A Taxing Matter

A strange and unnerving thing happened today. I received an envelope at my safe house address that was actually addressed to me. At first I thought it must be from Inspector Panettone as no one else knows where I am hiding except Interpol, or at least no one is supposed to know. 

But there it was, and even stranger it was a letter from the tax authorities. Now I know that the old saying really is true – there are no certainties in life except death and taxes – but still I was amazed they had tracked me down. They are harder to escape than my former associates.

 What’s more the letter said I have a huge liability, not surprisingly I suppose as I’ve never paid a penny of tax before in my life. You tend not to in the mafia. 

It led to me doing a little research into what people have been taxed for in the past, because there has never been life without taxation. The Rosetta Stone, the key to translating ancient Egyptian scripts, records a tax exemption for Egyptian priests. I discovered that people have often been taxed in very odd ways. 
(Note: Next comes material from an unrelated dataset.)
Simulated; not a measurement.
{"formula": "MgZnS2", "space_group": "Pmn2_1", "property": "phonon spectrum", "method": {"name": "harmonic phonons by finite displacements in r²SCAN", "program": "The DFT code for the forces and phonopy 4.13 for the interpolation, with our own scripts for the force constants and sums", "known_error": "In our tests of r²SCAN on insulators without moments, the highest optical frequency at Γ, without any longitudinal shift, was typically 1.3% from the measured one (91 crystals) and the entropy at 298 K 1.2% (62), with nine in ten within about 6 and 4%, but one soft polar mode was 30% too low."}, "notes": ["The force constants are from frozen waves at 10 distinct wavevectors, on a superlattice that is at least 13 Å across.", "The LO–TO splitting is from Born charges and ε∞ found by perturbation theory with r²SCAN.", "The optical frequencies at Γ are without the shift of the longitudinal modes.", "The sums over the modes are given whether or not the crystal survives to each temperature, and leave out anharmonicity and thermal expansion.", "An instability between the calculated wavevectors could be missed, as could a weak one to a uniform strain.", "The Debye temperature is that of a Debye spectrum with the same mean frequency, and can lie far from the usual one, which rests on the sound waves.", "The dispersion's lines are in the reciprocal axes of the conventional cell, and run from Γ up to the wave that doubles the primitive cell. A point with * is interpolated, which is least sure for the lowest branches, and can make a real mode imaginary. At ζ = 0 the longitudinal modes have their shift for that direction.", "Wavevectors q are in the reciprocal axes of the conventional cell.", "The remaining notes are on the crystal's structure and ground state.", "The gap in r²SCAN is typically 20 to 30% too narrow, by our tests."], "structure": {"cell": {"a": 3.906, "b": 6.812, "c": 6.344}, "sites": [["Mg", "2a", 0, 0.0871, 0], ["Zn", "2a", 0, 0.4197, 0.4992], ["S", "2a", 0, 0.0943, 0.6158], ["S", "2a", 0, 0.427, 0.1282]], "relaxed_in": "r²SCAN", "starting_structure": "a calculated one from the Alexandria database"}, "values": {"has_imaginary_modes": false, "highest_frequency_cm-1": 416, "optical_frequencies_at_gamma_cm-1": [77, 78, 78, 111, 112, 134, 209, 210, 258, 261, 270, 273, 293, 300, 318, 343, 348, 348, 352, 353, 353], "highest_longitudinal_frequency_at_gamma_cm-1": 416, "frequencies_at_zone_boundary_cm-1": {"q = (0, 1/2, 0)": [51, 59, 65, 77, 89, 112, 112, 123, 149, 163, 213, 250, 261, 273, 274, 287, 306, 315, 339, 342, 352, 353, 377, 415], "q = (0, 0, 1/2)": [61, 61, 61, 61, 94, 94, 99, 99, 154, 154, 235, 235, 267, 267, 298, 298, 314, 314, 347, 347, 352, 352, 384, 384], "q = (0, 1/2, 1/2)": [75, 75, 88, 88, 98, 98, 110, 110, 166, 166, 210, 210, 266, 266, 293, 293, 307, 307, 352, 352, 358, 358, 392, 392], "q = (1/2, 1/2, 0)": [76, 76, 101, 101, 109, 109, 149, 149, 196, 196, 251, 251, 281, 281, 295, 295, 308, 308, 340, 340, 355, 355, 359, 359], "q = (1/2, 0, 1/2)": [83, 83, 90, 90, 118, 118, 142, 142, 200, 200, 259, 259, 281, 281, 292, 292, 306, 306, 346, 346, 357, 357, 362, 362], "q = (1/2, 1/2, 1/2)": [86, 86, 89, 89, 103, 103, 108, 108, 210, 210, 262, 262, 287, 287, 299, 299, 308, 308, 349, 349, 350, 350, 359, 359], "q = (1/2, 0, 0)": [100, 100, 103, 103, 132, 132, 154, 154, 183, 183, 244, 244, 281, 281, 290, 290, 307, 307, 337, 337, 355, 355, 368, 368]}, "dispersion_cm-1": {"(ζ, 0, 0)": {"ζ = 0": [0, 0, 0, 77, 78, 78, 111, 112, 134, 209, 210, 258, 270, 273, 288, 293, 300, 318, 343, 348, 348, 353, 353, 407], "ζ = 1/8*": [29, 31, 60, 84, 90, 100, 114, 130, 134, 206, 207, 254, 272, 277, 292, 292, 300, 316, 342, 346, 346, 349, 358, 405], "ζ = 1/4*": [58, 62, 97, 104, 106, 121, 134, 138, 161, 198, 207, 251, 275, 278, 295, 295, 302, 314, 339, 343, 345, 346, 364, 398], "ζ = 3/8*": [83, 87, 106, 108, 125, 134, 136, 165, 168, 193, 222, 254, 272, 286, 291, 292, 304, 312, 337, 339, 349, 350, 364, 384], "ζ = 1/2": [100, 100, 103, 103, 132, 132, 154, 154, 183, 183, 244, 244, 281, 281, 290, 290, 307, 307, 337, 337, 355, 355, 368, 368]}, "(0, ζ, 0)": {"ζ = 0": [0, 0, 0, 77, 78, 78, 111, 112, 135, 209, 214, 261, 265, 270, 273, 296, 300, 320, 343, 348, 352, 353, 353, 416], "ζ = 1/8*": [16, 17, 37, 75, 80, 85, 108, 111, 137, 202, 216, 261, 263, 272, 273, 293, 301, 319, 342, 345, 352, 353, 359, 416], "ζ = 1/4*": [32, 33, 71, 72, 84, 98, 101, 112, 141, 189, 216, 258, 261, 273, 274, 289, 303, 316, 341, 344, 352, 353, 367, 415], "ζ = 3/8*": [45, 49, 68, 85, 88, 100, 112, 116, 145, 174, 214, 253, 261, 273, 274, 287, 305, 315, 339, 343, 352, 353, 374, 415], "ζ = 1/2": [51, 59, 65, 77, 89, 112, 112, 123, 149, 163, 213, 250, 261, 273, 274, 287, 306, 315, 339, 342, 352, 353, 377, 415]}, "(0, 0, ζ)": {"ζ = 0": [0, 0, 0, 77, 78, 78, 111, 112, 134, 209, 210, 258, 261, 273, 285, 293, 314, 318, 347, 348, 353, 353, 353, 401], "ζ = 1/8*": [17, 17, 42, 76, 77, 80, 108, 110, 130, 208, 214, 251, 261, 273, 286, 297, 315, 318, 347, 348, 352, 353, 356, 400], "ζ = 1/4*": [34, 34, 74, 74, 79, 85, 103, 108, 118, 199, 223, 242, 263, 271, 288, 301, 315, 316, 347, 348, 352, 353, 365, 397], "ζ = 3/8*": [49, 49, 69, 69, 89, 92, 104, 105, 123, 180, 231, 237, 264, 269, 292, 302, 314, 314, 347, 348, 352, 353, 375, 392], "ζ = 1/2": [61, 61, 61, 61, 94, 94, 99, 99, 154, 154, 235, 235, 267, 267, 298, 298, 314, 314, 347, 347, 352, 352, 384, 384]}}, "density_of_states": {"bin_width_cm-1": 25, "percent_of_modes": [0, 1, 4, 13, 10, 5, 3, 4, 3, 4, 6, 13, 8, 8, 12, 4, 1]}, "mean_frequency_cm-1": 230, "mean_frequency_by_element_cm-1": {"Mg": 266, "Zn": 144, "S": 255}, "debye_temperature_of_the_mean_frequency_K": 441, "widest_gap_cm-1": 14, "branch_groups": [{"branches": 18, "range_cm-1": [0, 320], "kinetic_energy_percent": {"S": 51, "Zn": 33, "Mg": 16}}, {"branches": 6, "range_cm-1": [334, 416], "kinetic_energy_percent": {"Mg": 53, "S": 46}}], "zero_point_energy_meV_per_atom": 42.8, "vibrational_free_energy_meV_per_atom": {"50 K": 42, "100 K": 40, "200 K": 26, "298 K": 2, "600 K": -112, "1000 K": -322}, "vibrational_entropy_J_per_K_mol_atoms": {"50 K": 2.4, "100 K": 8.1, "200 K": 19.0, "298 K": 27.4, "600 K": 43.7, "1000 K": 56.2}, "isochoric_heat_capacity_J_per_K_mol_atoms": {"50 K": 5.1, "100 K": 11.8, "200 K": 19.5, "298 K": 22.2, "600 K": 24.2, "1000 K": 24.7}, "isochoric_specific_heat_at_298_K_J_per_g_K": 0.576, "mean_on_site_force_constant_N_per_m": {"Mg": 119, "Zn": 103, "S": 140}, "rms_displacement_along_one_axis_at_298_K_Å": {"Mg": 0.11, "Zn": 0.107, "S": 0.098}, "rms_displacement_along_one_axis_at_0_K_Å": {"Mg": 0.059, "Zn": 0.048, "S": 0.052}, "rms_displacement_by_axis_at_298_K_Å": {"Mg": {"a": 0.108, "b": 0.106, "c": 0.115}, "Zn": {"a": 0.107, "b": 0.108, "c": 0.107}, "S": {"a": 0.098, "b": 0.097, "c": 0.1}}}, "ground_state": {"method": "r²SCAN", "program": "dft", "energy_above_hull_meV_per_atom": 26, "magnetic_order": "none"}, "notes_on_the_results": {"notes": ["The zone's boundary is listed only where a wave doubles the cell. The softest mode there has 71% of its kinetic energy on Zn and 29% on S, and moves the atoms mostly along a. Zn moves furthest."]}, "run_times": {"this_property": ["r²SCAN single point, 17 runs (8 atoms, 128 k-points): 11 to 16 s each on 4 vCPUs (AMD EPYC), summing to 3.9 min.", "r²SCAN single point, 72 runs: from 7 s (16 atoms, 64 k-points) to 22 s (32 atoms, 32 k-points) on 16 vCPUs, summing to 14 min.", "r²SCAN DFPT permittivity and Born charges with their ground state (8 atoms, 54 k-points, further k-points of its own for the field's response): 34 s on 4 vCPUs (AMD EPYC).", "phonopy, phonon spectrum and thermal properties from given force constants (8 atoms): 3 s on 4 vCPUs (AMD EPYC).", "phonopy, phonon density of states from given force constants (8 atoms): 2 s on 4 vCPUs (AMD EPYC).", "phonopy, phonon dispersion from given force constants (8 atoms): 2 s on 4 vCPUs (AMD EPYC).", "Together these used 4.2 vCPU-hours."]}}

In ancient Rome there was a urine tax as this valuable commodity was used for laundering and teeth brushing. Scutage was a medieval tax on knights which allowed them to opt out of fighting. Peter the Great of Russia later copied Henry VIII’s beard tax, which had the perverse effect of making beards a status symbol for those who could afford to impress. For over 150 years there was a window tax in England until it was repealed due to the negative effects on light and ventilation. 
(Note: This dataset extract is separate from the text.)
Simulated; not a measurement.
{"formula": "Ca2GeB2O7", "space_group": "P-42_1m", "property": "Seebeck coefficient against doping and temperature", "of": {"carriers": "electrons"}, "method": {"name": "Boltzmann equation at a constant relaxation time, on r²SCAN's bands with spin–orbit coupling", "program": "The DFT code and BoltzTraP2 26.3.1", "known_error": "In our only tests with gaps over 1 eV in r²SCAN, on three oxides and TiCoSb, whose gaps reach 2.2 eV, it fell short of all 14 measured coefficients, typically by a third."}, "notes": ["BoltzTraP2 interpolated the bands from 72 k-points that symmetry leaves distinct, and misses further points near the edges by about 2 meV.", "Each mass is that of one parabolic band with as many electrons and the same conductivity or Seebeck coefficient.", "The values without an axis are for grains of all orientations side by side.", "While one sign of carrier conducts, the coefficient depends on how the relaxation time changes with energy, and not on its length. The second set of values has scattering in proportion to the density of states, which in doped crystals missed measurements by more, nearly always falling short, and sometimes had the wrong sign.", "The highest power factor is sought among the dopings of 10¹⁷ to 10²¹ per cm³ that give the coefficient the carriers' own sign, and leave the Fermi level within 0.5 eV of the gap.", "Doping only moves the Fermi level in the static crystal's bands, which is crude at 10²¹ per cm³. Phonon drag and polarons are left out, and whether the crystal can be so doped or so heated isn't calculated.", "The remaining notes are on the crystal's structure and ground state.", "The gap in r²SCAN is typically 20 to 30% too narrow, by our tests."], "structure": {"cell": {"a": 7.247, "c": 4.814}, "sites": [["Ca", "4e", 0.1595, 0.6595, 0.4907], ["Ge", "2a", 0, 0, 0], ["B", "4e", 0.3687, 0.8687, 0.0459], ["O", "2c", 0, 0.5, 0.838], ["O", "4e", 0.355, 0.855, 0.76], ["O", "8f", 0.0792, 0.1851, 0.7978]], "relaxed_in": "r²SCAN", "starting_structure": "a guess, made by putting other elements into another crystal's structure, and relaxing or resizing it with learned potentials"}, "values": {"net_doping_per_cm3": [1e+18, 1e+19, 1e+20, 1e+21], "seebeck_coefficient_microvolt_per_K": {"300 K": [-429, -236, -83, -23], "600 K": [-521, -325, -146, -48], "900 K": [-577, -380, -194, -70]}, "seebeck_coefficient_with_scattering_by_density_of_states_microvolt_per_K": {"300 K": [-376, -189, -51, -1], "600 K": [-467, -272, -99, -5], "900 K": [-518, -321, -137, -15]}, "seebeck_coefficient_by_axis_microvolt_per_K": {"a": {"300 K": [-429, -237, -84, -26], "600 K": [-522, -326, -148, -52], "900 K": [-580, -383, -197, -76]}, "c": {"300 K": [-426, -233, -79, -11], "600 K": [-514, -318, -138, -20], "900 K": [-565, -368, -179, -30]}}, "conductivity_over_relaxation_time_1e18_per_ohm_m_s": {"300 K": [0.047, 0.47, 4.4, 31], "600 K": [0.045, 0.44, 4.2, 31], "900 K": [0.042, 0.42, 4.0, 30]}, "conductivity_over_relaxation_time_by_axis_1e18_per_ohm_m_s": {"a": {"300 K": [0.056, 0.56, 5.3, 40], "600 K": [0.054, 0.53, 5.1, 40], "900 K": [0.051, 0.51, 4.9, 39]}, "c": {"300 K": [0.029, 0.29, 2.6, 14], "600 K": [0.026, 0.26, 2.4, 13], "900 K": [0.024, 0.24, 2.2, 12]}}, "fermi_level_above_the_conduction_band_bottom_eV": {"300 K": [-0.06, 0.0, 0.12, 0.48], "600 K": [-0.18, -0.06, 0.1, 0.46], "900 K": [-0.33, -0.15, 0.06, 0.45]}, "conductivity_mass_in_electron_masses": {"300 K": [0.6, 0.6, 0.64, 0.91], "600 K": [0.63, 0.64, 0.67, 0.92], "900 K": [0.67, 0.68, 0.71, 0.94]}, "seebeck_mass_in_electron_masses": {"300 K": [0.6, 0.61, 0.62, 0.78], "600 K": [0.62, 0.62, 0.63, 0.8], "900 K": [0.64, 0.64, 0.65, 0.8]}, "highest_power_factor_over_relaxation_time_1e10_W_per_m_K2_s": {"300 K": 3.3, "600 K": 9.1, "900 K": 16}, "doping_at_that_power_factor_per_cm3": {"300 K": 4e+19, "600 K": 1e+20, "900 K": 2e+20}, "seebeck_coefficient_at_that_power_factor_microvolt_per_K": {"300 K": -130, "600 K": -136, "900 K": -134}, "gap_of_these_bands_eV": 5.28}, "ground_state": {"method": "r²SCAN", "program": "dft", "energy_above_hull_meV_per_atom": 0, "magnetic_order": "none"}, "notes_on_the_results": {"notes": ["The bands have a gap of 5.28 eV, against a gap of 5.28 eV without spin–orbit coupling.", "Within 0.3 eV of their bottom, the conduction bands have minima at Γ (one valley)."]}, "run_times": {"this_property": ["r²SCAN+SOC single point with band energies, 3 runs (24 atoms, 48 k-points): from 24 s (bands at 20 k-points) to 65 s (bands at 66 k-points) on 16 vCPUs (AMD EPYC), summing to 2.0 min.", "BoltzTraP2, band interpolation and Boltzmann transport (24 atoms, 26 bands, 72 irreducible k-points): 7 s on 4 vCPUs (AMD EPYC).", "BoltzTraP2, band interpolation and search for valleys (24 atoms, 26 bands, 72 irreducible k-points): 3 s on 4 vCPUs (AMD EPYC).", "Together these used 33 vCPU-minutes."]}}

Playing cards, wallpaper, hats, clocks, tea, soap and fireplaces have all been taxed, and in every case this has led to various forms of evasion. So, for example hat makers renamed their creations “headgear”. In New York currently there is a sliced bagel tax as you have to pay an additional 8 cents if your bagel is sliced, toasted or served with toppings so best to just buy plain. The pharaohs imposed a Nile mud tax as mud was connected with agricultural fertility.